- **Exercise directions**: Please reproduce the entries in full. Keep every character the same.

Segment Start: Input records

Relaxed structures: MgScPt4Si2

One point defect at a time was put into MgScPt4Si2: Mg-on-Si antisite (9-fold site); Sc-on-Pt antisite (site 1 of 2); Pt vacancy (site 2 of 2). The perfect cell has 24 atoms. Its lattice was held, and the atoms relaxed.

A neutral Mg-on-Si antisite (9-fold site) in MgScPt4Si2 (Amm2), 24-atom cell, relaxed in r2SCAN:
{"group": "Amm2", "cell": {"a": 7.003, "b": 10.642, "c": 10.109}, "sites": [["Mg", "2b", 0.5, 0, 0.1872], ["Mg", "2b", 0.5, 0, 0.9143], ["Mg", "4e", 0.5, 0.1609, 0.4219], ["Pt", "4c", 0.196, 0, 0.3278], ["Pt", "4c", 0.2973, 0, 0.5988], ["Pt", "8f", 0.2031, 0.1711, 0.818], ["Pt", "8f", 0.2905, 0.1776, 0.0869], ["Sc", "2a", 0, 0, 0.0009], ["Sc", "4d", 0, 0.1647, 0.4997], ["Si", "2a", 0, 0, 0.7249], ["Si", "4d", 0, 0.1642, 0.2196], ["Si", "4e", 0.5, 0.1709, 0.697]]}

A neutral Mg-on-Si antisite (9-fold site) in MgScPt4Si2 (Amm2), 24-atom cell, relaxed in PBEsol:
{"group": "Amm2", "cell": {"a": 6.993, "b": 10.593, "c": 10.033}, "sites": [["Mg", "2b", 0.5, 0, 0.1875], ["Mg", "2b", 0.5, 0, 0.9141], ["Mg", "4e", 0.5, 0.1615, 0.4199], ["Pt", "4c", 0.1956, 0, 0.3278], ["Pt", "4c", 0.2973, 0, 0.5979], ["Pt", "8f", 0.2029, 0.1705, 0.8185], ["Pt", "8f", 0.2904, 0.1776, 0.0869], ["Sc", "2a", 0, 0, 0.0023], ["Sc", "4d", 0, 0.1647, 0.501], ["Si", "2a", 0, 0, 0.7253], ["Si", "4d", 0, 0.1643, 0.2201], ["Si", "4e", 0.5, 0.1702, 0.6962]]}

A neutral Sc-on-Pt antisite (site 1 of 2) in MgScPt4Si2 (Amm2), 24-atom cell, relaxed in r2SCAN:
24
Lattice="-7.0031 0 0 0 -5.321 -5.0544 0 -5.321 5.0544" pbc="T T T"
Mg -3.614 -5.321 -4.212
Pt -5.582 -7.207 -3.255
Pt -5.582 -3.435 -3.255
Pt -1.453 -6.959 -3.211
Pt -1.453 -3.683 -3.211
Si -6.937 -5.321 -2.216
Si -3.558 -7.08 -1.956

Segment End: Input records

- **Expected answer**:
Relaxed structures: MgScPt4Si2

One point defect at a time was put into MgScPt4Si2: Mg-on-Si antisite (9-fold site); Sc-on-Pt antisite (site 1 of 2); Pt vacancy (site 2 of 2). The perfect cell has 24 atoms. Its lattice was held, and the atoms relaxed.

A neutral Mg-on-Si antisite (9-fold site) in MgScPt4Si2 (Amm2), 24-atom cell, relaxed in r2SCAN:
{"group": "Amm2", "cell": {"a": 7.003, "b": 10.642, "c": 10.109}, "sites": [["Mg", "2b", 0.5, 0, 0.1872], ["Mg", "2b", 0.5, 0, 0.9143], ["Mg", "4e", 0.5, 0.1609, 0.4219], ["Pt", "4c", 0.196, 0, 0.3278], ["Pt", "4c", 0.2973, 0, 0.5988], ["Pt", "8f", 0.2031, 0.1711, 0.818], ["Pt", "8f", 0.2905, 0.1776, 0.0869], ["Sc", "2a", 0, 0, 0.0009], ["Sc", "4d", 0, 0.1647, 0.4997], ["Si", "2a", 0, 0, 0.7249], ["Si", "4d", 0, 0.1642, 0.2196], ["Si", "4e", 0.5, 0.1709, 0.697]]}

A neutral Mg-on-Si antisite (9-fold site) in MgScPt4Si2 (Amm2), 24-atom cell, relaxed in PBEsol:
{"group": "Amm2", "cell": {"a": 6.993, "b": 10.593, "c": 10.033}, "sites": [["Mg", "2b", 0.5, 0, 0.1875], ["Mg", "2b", 0.5, 0, 0.9141], ["Mg", "4e", 0.5, 0.1615, 0.4199], ["Pt", "4c", 0.1956, 0, 0.3278], ["Pt", "4c", 0.2973, 0, 0.5979], ["Pt", "8f", 0.2029, 0.1705, 0.8185], ["Pt", "8f", 0.2904, 0.1776, 0.0869], ["Sc", "2a", 0, 0, 0.0023], ["Sc", "4d", 0, 0.1647, 0.501], ["Si", "2a", 0, 0, 0.7253], ["Si", "4d", 0, 0.1643, 0.2201], ["Si", "4e", 0.5, 0.1702, 0.6962]]}

A neutral Sc-on-Pt antisite (site 1 of 2) in MgScPt4Si2 (Amm2), 24-atom cell, relaxed in r2SCAN:
24
Lattice="-7.0031 0 0 0 -5.321 -5.0544 0 -5.321 5.0544" pbc="T T T"
Mg -3.614 -5.321 -4.212
Pt -5.582 -7.207 -3.255
Pt -5.582 -3.435 -3.255
Pt -1.453 -6.959 -3.211
Pt -1.453 -3.683 -3.211
Si -6.937 -5.321 -2.216
Si -3.558 -7.08 -1.956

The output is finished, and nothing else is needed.